WORK ITEM
Using the composefs patch message, give short answers to the following:
(a) What kinds of data does the variable data section hold for the inodes?
(b) How many insertions are listed for fs/composefs/cfs.h?
(c) Which year appears in the copyright line for Giuseppe Scrivano?

DOCUMENT PASSAGE
☆ ☆ ☆ ☆ ☆ ☆ ☆

[PATCH v3 2/6] composefs: Add on-disk layout header

From: Alexander Larsson
Date: Fri Jan 20 2023 - 10:25:13 EST


This header contains the on-disk layout of the composefs file format.

The basic format is a simple subperblock with a version and magic
number at the start for filetype detection. after that, a table of
inodes (indexed by inode number) data containing all the fixed-size
inode elements.

After the inodes (at offset specified in superblock) is a variable
data section that is linked to by the inodes for:
* symlink targets,
* backing filenames
* xattrs
* dirents

The goal of this file format is to be simple and efficient to decode
when mapped directly from the page cache. This allows an easy to
understand and maintain codebase.

Signed-off-by: Alexander Larsson <alexl@xxxxxxxxxx>
Co-developed-by: Giuseppe Scrivano <gscrivan@xxxxxxxxxx>
Signed-off-by: Giuseppe Scrivano <gscrivan@xxxxxxxxxx>
---
fs/composefs/cfs.h | 172 +++++++++++++++++++++++++++++++++++++++++++++
1 file changed, 172 insertions(+)
create mode 100644 fs/composefs/cfs.h

diff --git a/fs/composefs/cfs.h b/fs/composefs/cfs.h
new file mode 100644
index 000000000000..9209b80dd6ca
--- /dev/null
+++ b/fs/composefs/cfs.h
@@ -0,0 +1,172 @@
+/* SPDX-License-Identifier: GPL-2.0 */
+/*
+ * composefs
+ *
+ * Copyright (C) 2021 Giuseppe Scrivano
+ * Copyright (C) 2022 Alexander Larsson
+ *
+ * This file is released under the GPL.

☆ ☆ ☆ ☆ ☆ ☆ ☆

DATA BLOCK
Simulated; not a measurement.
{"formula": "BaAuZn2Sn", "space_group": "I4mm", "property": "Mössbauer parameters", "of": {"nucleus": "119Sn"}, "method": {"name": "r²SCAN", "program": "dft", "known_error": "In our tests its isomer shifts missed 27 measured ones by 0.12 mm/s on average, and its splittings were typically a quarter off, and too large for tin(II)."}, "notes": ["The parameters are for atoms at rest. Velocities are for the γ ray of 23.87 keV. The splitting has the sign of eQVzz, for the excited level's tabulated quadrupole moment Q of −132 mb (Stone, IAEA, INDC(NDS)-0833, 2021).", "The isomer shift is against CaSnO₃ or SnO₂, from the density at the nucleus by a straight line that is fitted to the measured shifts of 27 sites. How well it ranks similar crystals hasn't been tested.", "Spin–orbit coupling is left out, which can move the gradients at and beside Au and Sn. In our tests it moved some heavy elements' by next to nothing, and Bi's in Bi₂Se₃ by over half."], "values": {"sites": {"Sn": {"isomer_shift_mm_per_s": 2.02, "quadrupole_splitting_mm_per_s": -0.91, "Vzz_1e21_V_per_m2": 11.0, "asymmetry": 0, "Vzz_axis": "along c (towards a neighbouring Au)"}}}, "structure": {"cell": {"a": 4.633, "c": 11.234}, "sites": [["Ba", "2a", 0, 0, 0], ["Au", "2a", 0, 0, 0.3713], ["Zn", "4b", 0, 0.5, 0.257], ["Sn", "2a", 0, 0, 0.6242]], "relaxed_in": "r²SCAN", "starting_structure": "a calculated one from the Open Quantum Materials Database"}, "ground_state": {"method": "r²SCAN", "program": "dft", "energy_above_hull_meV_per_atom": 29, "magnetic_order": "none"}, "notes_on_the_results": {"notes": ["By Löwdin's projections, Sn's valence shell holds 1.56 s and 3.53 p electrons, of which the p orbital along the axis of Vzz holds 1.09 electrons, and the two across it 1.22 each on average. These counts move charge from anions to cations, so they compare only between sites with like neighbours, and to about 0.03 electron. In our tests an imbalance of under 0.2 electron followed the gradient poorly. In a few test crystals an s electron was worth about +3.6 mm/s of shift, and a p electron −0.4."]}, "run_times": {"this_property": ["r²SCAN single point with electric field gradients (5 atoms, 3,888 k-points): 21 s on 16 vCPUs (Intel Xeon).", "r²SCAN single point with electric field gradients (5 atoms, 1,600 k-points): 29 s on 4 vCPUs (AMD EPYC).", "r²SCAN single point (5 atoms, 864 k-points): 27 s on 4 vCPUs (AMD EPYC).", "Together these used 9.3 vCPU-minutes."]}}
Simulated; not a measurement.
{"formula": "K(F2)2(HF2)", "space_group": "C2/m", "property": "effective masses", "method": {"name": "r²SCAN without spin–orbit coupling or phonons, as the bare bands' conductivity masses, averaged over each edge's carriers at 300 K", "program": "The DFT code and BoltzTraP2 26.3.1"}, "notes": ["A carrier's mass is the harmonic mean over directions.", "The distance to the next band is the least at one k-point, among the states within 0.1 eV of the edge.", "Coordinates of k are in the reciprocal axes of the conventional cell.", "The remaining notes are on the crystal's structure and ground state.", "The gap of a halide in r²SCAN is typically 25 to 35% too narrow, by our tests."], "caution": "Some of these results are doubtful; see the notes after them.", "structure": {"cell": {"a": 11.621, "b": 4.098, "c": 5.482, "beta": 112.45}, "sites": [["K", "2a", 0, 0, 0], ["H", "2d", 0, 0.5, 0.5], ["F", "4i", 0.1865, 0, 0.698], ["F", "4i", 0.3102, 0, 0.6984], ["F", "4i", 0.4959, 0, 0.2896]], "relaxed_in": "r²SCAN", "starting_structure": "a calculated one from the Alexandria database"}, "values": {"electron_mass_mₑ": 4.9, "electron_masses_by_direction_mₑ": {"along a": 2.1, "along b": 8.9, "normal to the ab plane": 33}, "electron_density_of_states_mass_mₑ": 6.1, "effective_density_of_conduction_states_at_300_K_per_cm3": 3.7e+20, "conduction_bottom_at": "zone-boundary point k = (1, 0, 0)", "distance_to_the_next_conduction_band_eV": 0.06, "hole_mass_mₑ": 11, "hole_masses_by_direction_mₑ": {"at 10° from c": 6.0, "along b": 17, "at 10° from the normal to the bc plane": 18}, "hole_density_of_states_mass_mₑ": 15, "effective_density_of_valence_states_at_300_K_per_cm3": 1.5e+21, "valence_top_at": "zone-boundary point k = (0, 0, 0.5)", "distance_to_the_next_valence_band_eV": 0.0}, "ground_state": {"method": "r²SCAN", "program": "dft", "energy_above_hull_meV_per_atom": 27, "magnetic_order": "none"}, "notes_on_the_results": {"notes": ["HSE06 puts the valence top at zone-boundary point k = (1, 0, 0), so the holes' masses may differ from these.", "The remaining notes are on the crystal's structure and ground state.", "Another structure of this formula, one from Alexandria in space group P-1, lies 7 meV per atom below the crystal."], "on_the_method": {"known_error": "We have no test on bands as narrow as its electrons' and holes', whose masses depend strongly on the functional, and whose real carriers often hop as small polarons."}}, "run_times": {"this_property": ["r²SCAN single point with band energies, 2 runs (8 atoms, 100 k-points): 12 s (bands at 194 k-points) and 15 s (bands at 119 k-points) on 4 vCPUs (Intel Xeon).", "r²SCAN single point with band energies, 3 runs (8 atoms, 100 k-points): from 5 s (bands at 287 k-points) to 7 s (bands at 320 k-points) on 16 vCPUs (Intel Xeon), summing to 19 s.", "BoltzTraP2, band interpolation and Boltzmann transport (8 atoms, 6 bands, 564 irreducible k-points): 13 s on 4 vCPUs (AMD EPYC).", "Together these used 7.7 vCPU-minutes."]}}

☆ ☆ ☆ ☆ ☆ ☆ ☆

EXERCISE OUTPUT
(a) Symlink targets, backing filenames, xattrs and dirents
(b) 172
(c) 2021